SequencedCollection is the right abstraction when you care about order and first/last but not about array-like index access.

Replacing Deque methods

Deque already had peekFirst()/peekLast() and addFirst()/addLast(). Deque now extends SequencedCollection, so ArrayDeque has all the new methods too. The SequencedCollection equivalents are cleaner for non-queue uses:

Note: peekFirst() returns null for an empty deque; getFirst() throws NoSuchElementException. Choose based on whether null vs exception is more appropriate.

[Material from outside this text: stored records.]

Relaxed structures from a DFT study of the reaction AsH3(g) → AsH2* + H* (dissociative adsorption) at the two atoms of one dimer (bare Si and bare Si) on clean Si0.25Ge0.75(001)-2×1

They can include metastable forms and reference structures, such as a clean host or a free molecule. Learned potentials proposed many of the starting structures, and made any amorphous part.

A slab (Ge83H32Si29), relaxed in r2SCAN+rVV10 with the first 64 atoms held:
144
Lattice="15.8444 0 0 0 15.8444 0 0 0 22.5" pbc="T T F"
H 1.981 0.81 6
H 5.942 0.81 6
H 9.903 0.81 6
H 13.864 0.81 6
H 1.981 3.152 6
H 5.942 3.152 6
H 9.903 3.152 6
H 13.864 3.152 6
H 1.981 4.771 6
H 5.942 4.809 6.033
H 9.903 4.771 6
H 13.864 4.771 6
H 1.981 7.113 6
H 5.942 7.075 6.033
H 9.903 7.113 6
H 13.864 7.113 6
H 1.981 8.732 6
H 5.942 8.732 6
H 9.903 8.732 6
H 13.864 8.77 6.033
H 13.864 11.036 6.033
H 1.981 11.074 6
H 5.942 11.074 6
H 9.903 11.074 6
H 1.981 12.731 6.033
H 5.942 12.731 6.033
H 9.903 12.693 6
H 13.864 12.693 6
H 1.981 14.997 6.033
H 5.942 14.997 6.033
H 9.903 15.035 6
H 13.864 15.035 6
Ge 1.981 1.981 7
Ge 5.942 1.981 7
Ge 9.903 1.981 7
Ge 13.864 1.981 7
Ge 1.981 5.942 7
Si 5.942 5.942 7
Ge 9.903 5.942 7
Ge 13.864 5.942 7
Ge 1.981 9.903 7
Ge 5.942 9.903 7
Ge 9.903 9.903 7
Si 13.864 9.903 7
Si 1.981 13.864 7
Si 5.942 13.864 7
Ge 9.903 13.864 7
Ge 13.864 13.864 7
Ge 0 1.981 8.401
Ge 3.961 1.981 8.401
Si 7.922 1.981 8.401
Ge 11.883 1.981 8.401
Ge 0 5.942 8.401
Si 3.961 5.942 8.401
Ge 7.922 5.942 8.401
Ge 11.883 5.942 8.401
Ge 0 9.903 8.401
Ge 3.961 9.903 8.401
Ge 7.922 9.903 8.401
Si 11.883 9.903 8.401
Ge 0 13.864 8.401
Ge 3.961 13.864 8.401
Si 7.922 13.864 8.401
Ge 11.883 13.864 8.401
Si 7.904 0.003 9.716
Si 11.906 11.859 9.737
Ge 3.989 0 9.818
Ge 11.971 0.002 9.823
Si 15.829 0.003 9.793
Ge 7.842 3.932 9.784
Ge 3.976 3.994 9.787
Ge 11.89 3.959 9.823
Ge 15.763 3.962 9.81
Ge 0.025 7.923 9.827
Ge 3.994 7.894 9.799
Ge 7.915 7.918 9.818
Ge 11.95 7.945 9.786
Ge 3.942 11.881 9.821
Ge 7.878 11.912 9.787
Si 15.818 11.881 9.778
Ge 9.843 3.944 11.118
Ge 1.943 3.982 11.107
Ge 9.95 7.949 11.143
Si 2.024 7.964 11.129
Si 1.918 11.851 11.086
Ge 9.928 11.88 11.085
Si 1.964 15.829 11.067
Ge 9.886 15.802 11.065
Ge 13.842 11.889 11.202
Ge 6.008 -0.001 11.252
Si 13.935 0.028 11.257
Ge 13.827 3.932 11.339
Ge 5.908 3.965 11.314
Ge 5.963 7.917 11.299
Ge 13.901 7.919 11.295
Ge 5.918 11.898 11.293
Ge 1.977 1.944 12.443
Si 1.98 9.92 12.422
Ge 1.987 13.847 12.415
Si 9.88 13.852 12.432
Ge 9.873 1.935 12.487
Ge 9.91 5.929 12.516
Ge 1.976 5.993 12.494
Si 9.905 9.93 12.46
Si 13.867 1.929 12.698
Ge 5.956 9.91 12.741
Ge 13.868 9.925 12.719
Ge 13.863 13.894 12.665
Ge 5.908 1.964 12.753
Ge 13.914 5.944 12.786
Ge 5.969 5.95 12.785
Ge 5.965 13.879 12.761
Si 3.828 1.842 14.008
Ge 11.823 1.849 14.017
Ge 0.046 2.096 14.027
Ge 3.835 9.817 14.003
Ge 11.757 9.798 14.02
Ge 0.132 9.972 14.01
Ge 8.064 10.037 14.039
Ge 0.082 13.716 14.035
Si 8.079 13.768 13.978
Si 3.862 14.031 13.988
Ge 11.755 14.031 13.971
Ge 7.975 2.061 14.131
Si 0.119 5.836 14.082
Ge 3.882 6.073 14.107
Ge 11.827 6.082 14.109
Ge 8.031 5.837 14.159
Ge 2.975 3.931 14.831
Si 0.996 7.878 14.751
Si 8.966 7.939 14.787
Ge 10.85 11.929 14.808
Ge 2.985 11.961 14.8
Ge 0.985 15.836 14.828
Si 8.927 15.823 14.754
Ge 10.944 3.953 14.888
Si 11.183 7.962 15.508
Si 8.549 11.959 15.491
Ge 3.386 0.003 15.584
Ge 11.221 -0.001 15.631
Ge 0.586 3.971 15.632
Ge 8.556 3.93 15.748
Ge 3.269 7.974 15.651
Ge 0.618 11.851 15.654

A slab (Ge83H32Si29), relaxed in r2SCAN+rVV10 with the first 64 atoms held:
144
Lattice="15.8444 0 0 0 15.8444 0 0 0 22.5" pbc="T T F"
H 1.981 0.81 6
H 5.942 0.81 6
H 9.903 0.81 6
H 13.864 0.81 6
H 1.981 3.152 6
H 5.942 3.152 6
H 9.903 3.152 6
H 13.864 3.152 6
H 1.981 4.771 6
H 5.942 4.809 6.033
H 9.903 4.771 6
H 13.864 4.771 6
H 1.981 7.113 6
H 5.942 7.075 6.033
H 9.903 7.113 6
H 13.864 7.113 6
H 1.981 8.732 6
H 5.942 8.732 6
H 9.903 8.732 6
H 13.864 8.77 6.033
H 13.864 11.036 6.033
H 1.981 11.074 6
H 5.942 11.074 6
H 9.903 11.074 6
H 1.981 12.731 6.033
H 5.942 12.731 6.033
H 9.903 12.693 6
H 13.864 12.693 6
H 1.981 14.997 6.033
H 5.942 14.997 6.033
H 9.903 15.035 6
H 13.864 15.035 6
Ge 1.981 1.981 7
Ge 5.942 1.981 7
Ge 9.903 1.981 7
Ge 13.864 1.981 7
Ge 1.981 5.942 7
Si 5.942 5.942 7
Ge 9.903 5.942 7
Ge 13.864 5.942 7
Ge 1.981 9.903 7
Ge 5.942 9.903 7
Ge 9.903 9.903 7
Si 13.864 9.903 7
Si 1.981 13.864 7
Si 5.942 13.864 7
Ge 9.903 13.864 7
Ge 13.864 13.864 7
Ge 0 1.981 8.401
Ge 3.961 1.981 8.401
Si 7.922 1.981 8.401
Ge 11.883 1.981 8.401
Ge 0 5.942 8.401
Si 3.961 5.942 8.401
Ge 7.922 5.942 8.401
Ge 11.883 5.942 8.401
Ge 0 9.903 8.401
Ge 3.961 9.903 8.401
Ge 7.922 9.903 8.401
Si 11.883 9.903 8.401
Ge 0 13.864 8.401
Ge 3.961 13.864 8.401
Si 7.922 13.864 8.401
Ge 11.883 13.864 8.401
Si 7.867 0.001 9.722
Si 11.94 11.859 9.735
Ge 3.94 -0.001 9.821
Ge 11.919 0.002 9.832
Si 15.785 0.003 9.793
Ge 7.912 3.935 9.785
Ge 4.042 3.99 9.779
Ge 11.969 3.963 9.811
Ge 15.828 3.959 9.817
Ge 3.946 7.892 9.797
Ge 7.868 7.92 9.818
Ge 11.898 7.948 9.794
Ge 15.82 7.922 9.827
Si 0.002 11.882 9.769
Ge 3.978 11.882 9.821
Ge 7.911 11.91 9.783
Ge 2.032 3.967 11.105
Ge 9.941 3.966 11.097
Si 1.965 7.953 11.126
Si 1.953 11.85 11.072
Ge 9.971 11.886 11.078
Si 1.904 15.822 11.074
Ge 9.826 15.808 11.092
Ge 9.879 7.969 11.154
Ge 13.89 11.888 11.197
Si 13.879 0.031 11.258
Ge 13.902 3.938 11.346
Ge 5.982 3.962 11.31
Ge 5.902 7.914 11.298
Ge 13.843 7.92 11.301
Ge 5.966 11.894 11.294
Ge 5.952 15.838 11.251
Si 1.981 9.921 12.401
Ge 1.985 13.834 12.415
Si 9.882 13.838 12.446
Ge 1.978 1.932 12.451
Ge 9.888 1.978 12.476
Ge 9.934 5.94 12.509
Ge 1.977 5.976 12.486
Si 9.919 9.953 12.47
Si 13.86 1.933 12.704
Ge 5.938 9.902 12.743
Ge 13.856 9.933 12.72
Ge 13.859 13.892 12.658
Ge 5.907 1.962 12.752
Ge 5.952 5.946 12.781
Ge 13.895 5.951 12.799
Ge 5.959 13.876 12.762
Ge 0.047 1.873 14.028
Si 3.838 2.067 14.023
Ge 11.827 2.101 14.041
Ge 0.135 9.793 13.978
Ge 8.051 9.841 14.037
Ge 3.813 10.048 13.996
Ge 11.762 10.018 14.042
Ge 11.764 13.727 13.979
Si 3.851 13.753 13.984
Ge 0.071 14.014 14.038
Si 8.066 13.954 13.993
Ge 7.993 1.835 14.09
Ge 3.875 5.776 14.115
Ge 11.82 5.827 14.149
Si 0.125 6.103 14.054
Ge 8.039 6.064 14.109
Ge 0.957 3.99 14.829
Ge 2.93 7.905 14.829
Si 10.881 7.922 14.76
Ge 1.01 11.923 14.834
Si 8.937 11.927 14.769
Ge 2.984 15.832 14.791
Ge 10.87 15.834 14.789
Ge 8.91 3.934 14.958
Si 0.624 7.934 15.49
Si 8.669 7.972 15.496
Si 8.569 15.761 15.489
Ge 3.338 3.861 15.649
Ge 3.399 11.944 15.613
Ge 11.23 11.903 15.643
Ge 0.61 0.022 15.66
Ge 11.335 3.92 15.727

A slab (AsGe83H35Si29), relaxed in r2SCAN+rVV10 with the first 64 atoms held:
148
Lattice="15.8444 0 0 0 15.8444 0 0 0 25" pbc="T T F"
H 1.981 0.81 6
H 5.942 0.81 6
H 9.903 0.81 6
H 13.864 0.81 6
H 1.981 3.152 6
H 5.942 3.152 6
H 9.903 3.152 6
H 13.864 3.152 6
H 1.981 4.771 6
H 5.942 4.809 6.032
H 9.903 4.771 6
H 13.864 4.771 6
H 1.981 7.113 6
H 5.942 7.075 6.032
H 9.903 7.113 6
H 13.864 7.113 6
H 1.981 8.732 6
H 5.942 8.732 6
H 9.903 8.732 6
H 13.864 8.77 6.032
H 13.864 11.036 6.032
H 1.981 11.074 6
H 5.942 11.074 6
H 9.903 11.074 6
H 1.981 12.731 6.032
H 5.942 12.731 6.032
H 9.903 12.693 6
H 13.864 12.693 6
H 1.981 14.997 6.032
H 5.942 14.997 6.032
H 9.903 15.035 6
H 13.864 15.035 6
Ge 1.981 1.981 7
Ge 5.942 1.981 7
Ge 9.903 1.981 7
Ge 13.864 1.981 7
Ge 1.981 5.942 7
Si 5.942 5.942 7
Ge 9.903 5.942 7
Ge 13.864 5.942 7
Ge 1.981 9.903 7
Ge 5.942 9.903 7
Ge 9.903 9.903 7
Si 13.864 9.903 7
Si 1.981 13.864 7
Si 5.942 13.864 7
Ge 9.903 13.864 7
Ge 13.864 13.864 7
Ge 0 1.981 8.401
Ge 3.961 1.981 8.401
Si 7.922 1.981 8.401
Ge 11.883 1.981 8.401
Ge 0 5.942 8.401
Si 3.961 5.942 8.401
Ge 7.922 5.942 8.401
Ge 11.883 5.942 8.401
Ge 0 9.903 8.401
Ge 3.961 9.903 8.401
Ge 7.922 9.903 8.401
Si 11.883 9.903 8.401
Ge 0 13.864 8.401
Ge 3.961 13.864 8.401
Si 7.922 13.864 8.401
Ge 11.883 13.864 8.401
Si 7.902 0.003 9.718
Si 11.904 11.859 9.737
Ge 3.987 0 9.818
Ge 11.971 0.002 9.822
Si 15.83 0.003 9.792
Ge 7.839 3.934 9.788
Ge 3.982 3.989 9.782
Ge 11.891 3.96 9.824
Ge 15.773 3.962 9.812
Ge 0.026 7.923 9.823
Ge 3.995 7.895 9.796
Ge 7.911 7.919 9.819
Ge 11.95 7.945 9.784
Ge 3.945 11.882 9.82
Ge 7.874 11.911 9.79
Si 15.823 11.88 9.779
Ge 9.841 3.942 11.121
Ge 1.96 3.971 11.105
Si 2.024 7.952 11.122
Ge 9.949 7.95 11.139
Si 1.925 11.847 11.088
Ge 9.926 11.879 11.087
Si 1.962 15.825 11.067
Ge 9.886 15.799 11.063
Ge 13.842 11.893 11.198
Ge 6.004 0 11.256
Si 13.935 0.031 11.256
Ge 13.832 3.934 11.334
Ge 5.904 3.972 11.322
Ge 5.958 7.919 11.302
Ge 13.9 7.922 11.289
Ge 5.915 11.896 11.301
Ge 1.976 1.935 12.445
Si 1.982 9.912 12.409
Ge 1.984 13.845 12.416
Si 9.875 13.851 12.433
Ge 9.872 1.931 12.489
Ge 9.909 5.932 12.515
Ge 1.972 5.974 12.469
Si 9.904 9.927 12.46
Si 13.866 1.933 12.696
Ge 13.871 9.93 12.712
Ge 13.86 13.899 12.662
Ge 5.898 1.967 12.757
Ge 13.92 5.947 12.777
Ge 5.942 5.96 12.797
Ge 5.934 9.906 12.754
Ge 5.956 13.881 12.766
Si 3.819 1.846 14.017
Ge 11.825 1.85 14.016
Ge 0.042 2.11 14.027
Si 0.153 5.866 14.017
Ge 3.807 9.8 14.022
Ge 11.763 9.803 14.013
Ge 0.154 9.987 13.962
Ge 8.059 10.034 14.04
Ge 0.077 13.733 14.033
Si 8.074 13.774 13.978
Si 3.851 14.035 13.996
Ge 11.754 14.036 13.969
Ge 7.968 2.064 14.133
Ge 3.845 6.099 14.118
Ge 11.834 6.08 14.102
Ge 8.024 5.845 14.157
Ge 0.979 0.007 14.839
Ge 2.955 3.943 14.814
Si 8.959 7.94 14.806
Ge 10.856 11.932 14.803
Ge 2.967 11.958 14.785
Si 8.924 15.83 14.754
Ge 10.949 3.955 14.885
Si 0.841 7.906 14.978
Si 11.196 7.964 15.507
Si 8.557 11.96 15.487
Ge 3.38 0.007 15.591
Ge 11.219 0.002 15.63
Ge 0.574 4.009 15.591
Ge 0.606 11.853 15.621
Ge 8.558 3.937 15.74
Ge 3.252 7.979 15.719
H 13.812 7.969 16.694
As 15.303 7.975 16.963
H 15.429 9.176 17.853
H 15.419 6.864 17.965

A slab (AsGe83H35Si29), relaxed in r2SCAN+rVV10 with the first 64 atoms held:
148
Lattice="15.8444 0 0 0 15.8444 0 0 0 25" pbc="T T F"
H 1.981 0.81 6
H 5.942 0.81 6
H 9.903 0.81 6
H 13.864 0.81 6
H 1.981 3.152 6
H 5.942 3.152 6
H 9.903 3.152 6
H 13.864 3.152 6
H 1.981 4.771 6
H 5.942 4.809 6.032
H 9.903 4.771 6
H 13.864 4.771 6
H 1.981 7.113 6
H 5.942 7.075 6.032
H 9.903 7.113 6
H 13.864 7.113 6
H 1.981 8.732 6
H 5.942 8.732 6
H 9.903 8.732 6
H 13.864 8.77 6.032
H 13.864 11.036 6.032
H 1.981 11.074 6
H 5.942 11.074 6
H 9.903 11.074 6
H 1.981 12.731 6.032
H 5.942 12.731 6.032
H 9.903 12.693 6
H 13.864 12.693 6
H 1.981 14.997 6.032
H 5.942 14.997 6.032
H 9.903 15.035 6
H 13.864 15.035 6
Ge 1.981 1.981 7
Ge 5.942 1.981 7
Ge 9.903 1.981 7
Ge 13.864 1.981 7
Ge 1.981 5.942 7
Si 5.942 5.942 7
Ge 9.903 5.942 7
Ge 13.864 5.942 7
Ge 1.981 9.903 7
Ge 5.942 9.903 7
Ge 9.903 9.903 7
Si 13.864 9.903 7
Si 1.981 13.864 7
Si 5.942 13.864 7
Ge 9.903 13.864 7
Ge 13.864 13.864 7
Ge 0 1.981 8.401
Ge 3.961 1.981 8.401
Si 7.922 1.981 8.401
Ge 11.883 1.981 8.401
Ge 0 5.942 8.401
Si 3.961 5.942 8.401
Ge 7.922 5.942 8.401
Ge 11.883 5.942 8.401
Ge 0 9.903 8.401
Ge 3.961 9.903 8.401
Ge 7.922 9.903 8.401
Si 11.883 9.903 8.401
Ge 0 13.864 8.401
Ge 3.961 13.864 8.401
Si 7.922 13.864 8.401
Ge 11.883 13.864 8.401
Si 7.905 0.002 9.715
Si 11.909 11.859 9.738
Ge 3.99 0.001 9.818
Ge 11.968 0.001 9.823
Si 15.826 0.003 9.794
Ge 7.85 3.934 9.788
Ge 3.977 3.995 9.787
Ge 11.895 3.957 9.822
Ge 15.76 3.964 9.813
Ge 0.02 7.922 9.827
Ge 3.992 7.894 9.795
Ge 7.919 7.919 9.815
Ge 11.951 7.944 9.783
Ge 3.943 11.882 9.821
Ge 7.885 11.911 9.789
Si 15.815 11.88 9.779
Ge 9.855 3.933 11.124
Ge 1.942 3.983 11.107
Ge 9.951 7.94 11.139
Si 2.021 7.965 11.123
Si 1.917 11.856 11.085
Ge 9.937 11.877 11.091
Si 1.963 15.832 11.064
Ge 9.883 15.796 11.067
Ge 13.84 11.884 11.209
Ge 6.009 0.001 11.252
Si 13.932 0.028 11.259
Ge 13.825 3.936 11.345
Ge 5.911 3.967 11.311
Ge 5.961 7.918 11.289
Ge 13.898 7.919 11.296
Ge 5.92 11.902 11.29
Ge 1.975 1.944 12.441
Si 1.977 9.922 12.414
Si 9.919 9.923 12.448
Si 9.88 13.849 12.435
Ge 1.983 13.852 12.417
Ge 9.877 1.922 12.494
Ge 9.915 5.917 12.502
Ge 1.972 5.998 12.494
Si 13.859 1.929 12.701
Ge 5.955 9.91 12.729
Ge 13.848 9.919 12.728
Ge 13.855 13.895 12.667
Ge 5.909 1.968 12.753
Ge 13.889 5.95 12.796
Ge 5.969 5.956 12.775
Ge 5.965 13.883 12.76
Si 3.828 1.847 14.003
Ge 11.819 1.85 14.031
Ge 0.045 2.089 14.022
Ge 3.834 9.827 13.99
Ge 11.741 9.762 14.043
Ge 0.129 9.964 14
Ge 8.084 10.027 13.982
Ge 0.075 13.713 14.036
Si 8.076 13.777 13.978
Si 3.862 14.039 13.987
Ge 11.749 14.028 13.979
Ge 7.973 2.074 14.137
Si 0.107 5.833 14.082
Ge 8.059 5.861 14.094
Ge 3.886 6.073 14.101
Ge 11.8 6.119 14.129
Ge 2.972 3.935 14.827
Si 0.989 7.87 14.757
Ge 10.855 11.911 14.791
Ge 2.983 11.968 14.792
Ge 0.983 15.831 14.831
Si 8.922 15.836 14.764
Ge 10.937 3.972 14.866
Si 8.863 7.96 14.998
Si 8.554 11.942 15.45
Ge 3.385 0.009 15.582
Ge 0.583 3.966 15.624
Ge 3.272 7.979 15.636
Si 11.208 7.968 15.629
Ge 0.616 11.843 15.647
Ge 11.217 15.841 15.638
Ge 8.557 3.968 15.709
H 6.193 8.097 17.004
As 7.694 8.056 17.118
H 7.946 9.227 18.019
H 7.873 6.915 18.075

A slab (AsGe83H35Si29), relaxed in r2SCAN+rVV10 with the first 64 atoms held:
148
Lattice="15.8444 0 0 0 15.8444 0 0 0 25" pbc="T T F"
H 1.981 0.81 6
H 5.942 0.81 6
H 9.903 0.81 6
H 13.864 0.81 6
H 1.981 3.152 6
H 5.942 3.152 6
H 9.903 3.152 6
H 13.864 3.152 6
H 1.981 4.771 6
H 5.942 4.809 6.032
H 9.903 4.771 6
H 13.864 4.771 6
H 1.981 7.113 6
H 5.942 7.075 6.032
H 9.903 7.113 6
H 13.864 7.113 6
H 1.981 8.732 6
H 5.942 8.732 6
H 9.903 8.732 6
H 13.864 8.77 6.032
H 13.864 11.036 6.032
H 1.981 11.074 6
H 5.942 11.074 6
H 9.903 11.074 6
H 1.981 12.731 6.032
H 5.942 12.731 6.032
H 9.903 12.693 6
H 13.864 12.693 6
H 1.981 14.997 6.032
H 5.942 14.997 6.032
H 9.903 15.035 6
H 13.864 15.035 6
Ge 1.981 1.981 7
Ge 5.942 1.981 7
Ge 9.903 1.981 7
Ge 13.864 1.981 7
Ge 1.981 5.942 7
Si 5.942 5.942 7
Ge 9.903 5.942 7
Ge 13.864 5.942 7
Ge 1.981 9.903 7
Ge 5.942 9.903 7
Ge 9.903 9.903 7
Si 13.864 9.903 7
Si 1.981 13.864 7
Si 5.942 13.864 7
Ge 9.903 13.864 7
Ge 13.864 13.864 7
Ge 0 1.981 8.401
Ge 3.961 1.981 8.401
Si 7.922 1.981 8.401
Ge 11.883 1.981 8.401
Ge 0 5.942 8.401
Si 3.961 5.942 8.401
Ge 7.922 5.942 8.401
Ge 11.883 5.942 8.401
Ge 0 9.903 8.401
Ge 3.961 9.903 8.401
Ge 7.922 9.903 8.401
Si 11.883 9.903 8.401
Ge 0 13.864 8.401
Ge 3.961 13.864 8.401
Si 7.922 13.864 8.401
Ge 11.883 13.864 8.401
Si 7.902 0.004 9.716
Si 11.904 11.858 9.735
Ge 3.991 0 9.82
Ge 11.964 0.001 9.825
Si 15.829 0.003 9.792
Ge 7.845 3.933 9.785
Ge 3.98 3.994 9.788
Ge 11.89 3.959 9.821
Ge 15.763 3.962 9.81
Ge 0.024 7.922 9.826
Ge 3.997 7.895 9.8
Ge 7.914 7.917 9.817
Ge 11.943 7.945 9.79
Ge 3.947 11.881 9.822
Ge 7.879 11.912 9.785
Si 15.821 11.881 9.774
Ge 9.846 3.941 11.12
Ge 1.943 3.979 11.106
Si 2.024 7.963 11.127
Si 1.921 11.853 11.082
Ge 9.928 11.878 11.083
Si 1.965 15.83 11.066
Ge 9.877 15.802 11.07
Ge 9.94 7.945 11.15
Ge 13.846 11.888 11.193
Si 13.933 0.029 11.254
Ge 13.826 3.931 11.338
Ge 5.912 3.965 11.317
Ge 5.965 7.921 11.303
Ge 13.899 7.917 11.292
Ge 5.923 11.898 11.295
Ge 6.009 15.84 11.257
Ge 1.979 1.943 12.444
Si 1.986 9.923 12.416
Ge 1.991 13.847 12.415
Si 9.876 13.851 12.423
Ge 9.875 1.937 12.491
Ge 9.912 5.922 12.519
Ge 1.982 5.992 12.492
Si 9.902 9.927 12.452
Si 13.866 1.928 12.697
Ge 5.977 9.913 12.748
Ge 13.87 9.927 12.709
Ge 13.862 13.893 12.655
Ge 5.916 1.964 12.758
Ge 13.913 5.944 12.786
Ge 5.978 5.952 12.787
Ge 5.983 13.877 12.768
Ge 11.739 14.015 13.923
Si 3.833 1.846 14.006
Ge 11.826 1.849 14.022
Ge 0.046 2.094 14.024
Ge 3.842 9.819 13.995
Ge 11.745 9.819 13.971
Ge 0.134 9.966 13.998
Ge 0.079 13.72 14.026
Si 8.096 13.751 13.994
Si 3.869 14.036 13.986
Ge 7.984 2.063 14.139
Si 0.119 5.831 14.078
Ge 3.888 6.073 14.106
Ge 11.83 6.082 14.115
Ge 8.082 10.07 14.058
Ge 8.04 5.841 14.165
Si 0.998 7.872 14.745
Si 8.936 15.816 14.737
Ge 2.977 3.933 14.832
Si 8.964 7.957 14.77
Ge 2.997 11.963 14.8
Ge 0.985 15.837 14.829
Ge 10.948 3.954 14.899
Ge 10.952 11.933 14.974
Si 11.183 7.988 15.471
Ge 3.384 0.006 15.58
Ge 0.586 3.968 15.628
Ge 3.272 7.977 15.645
Ge 0.623 11.85 15.631
Si 8.538 11.968 15.58
Ge 11.226 15.821 15.594
Ge 8.557 3.934 15.753
H 13.759 11.937 16.933
As 12.264 11.936 17.132
H 12.122 10.767 18.063
H 12.123 13.069 18.106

Before and after — the complete comparison

// BEFORE Java 21:
List<String>   list   = new ArrayList<>(List.of("a", "b", "c"));
Deque<String>  deque  = new ArrayDeque<>(list);
TreeSet<String> sorted = new TreeSet<>(list);

String fl = list.get(0);              // first from List
String ll = list.get(list.size()-1);  // last from List
String fd = deque.peekFirst();        // first from Deque
String ld = deque.peekLast();         // last from Deque
String fs = sorted.first();           // first from SortedSet
String ls = sorted.last();            // last from SortedSet

// AFTER Java 21 — uniform API:
list.getFirst();   // "a"
list.getLast();    // "c"
deque.getFirst();  // "a"
deque.getLast();   // "c"
sorted.getFirst(); // "a"
sorted.getLast();  // "c"

// Reverse without mutation:
list.reversed().forEach(System.out::println);   // c, b, a
deque.reversed().forEach(System.out::println);  // c, b, a
sorted.reversed().forEach(System.out::println); // c, b, a

Recap

Sequenced collections (Java 21) add three interfaces — SequencedCollection, SequencedSet, and SequencedMap — that provide a uniform API for first/last access and reverse iteration across all ordered collections. getFirst()/getLast() replace get(0) / get(size-1) with clearer semantics and a better exception type. addFirst()/addLast()/removeFirst()/removeLast() mirror the Deque API on all List implementations. reversed() returns a live write-through view — not a copy — that reflects mutations in both directions. The interfaces are retrofitted onto ArrayList, LinkedHashSet, TreeSet, LinkedHashMap, TreeMap, and their parent interfaces, so you get the new methods without any code changes.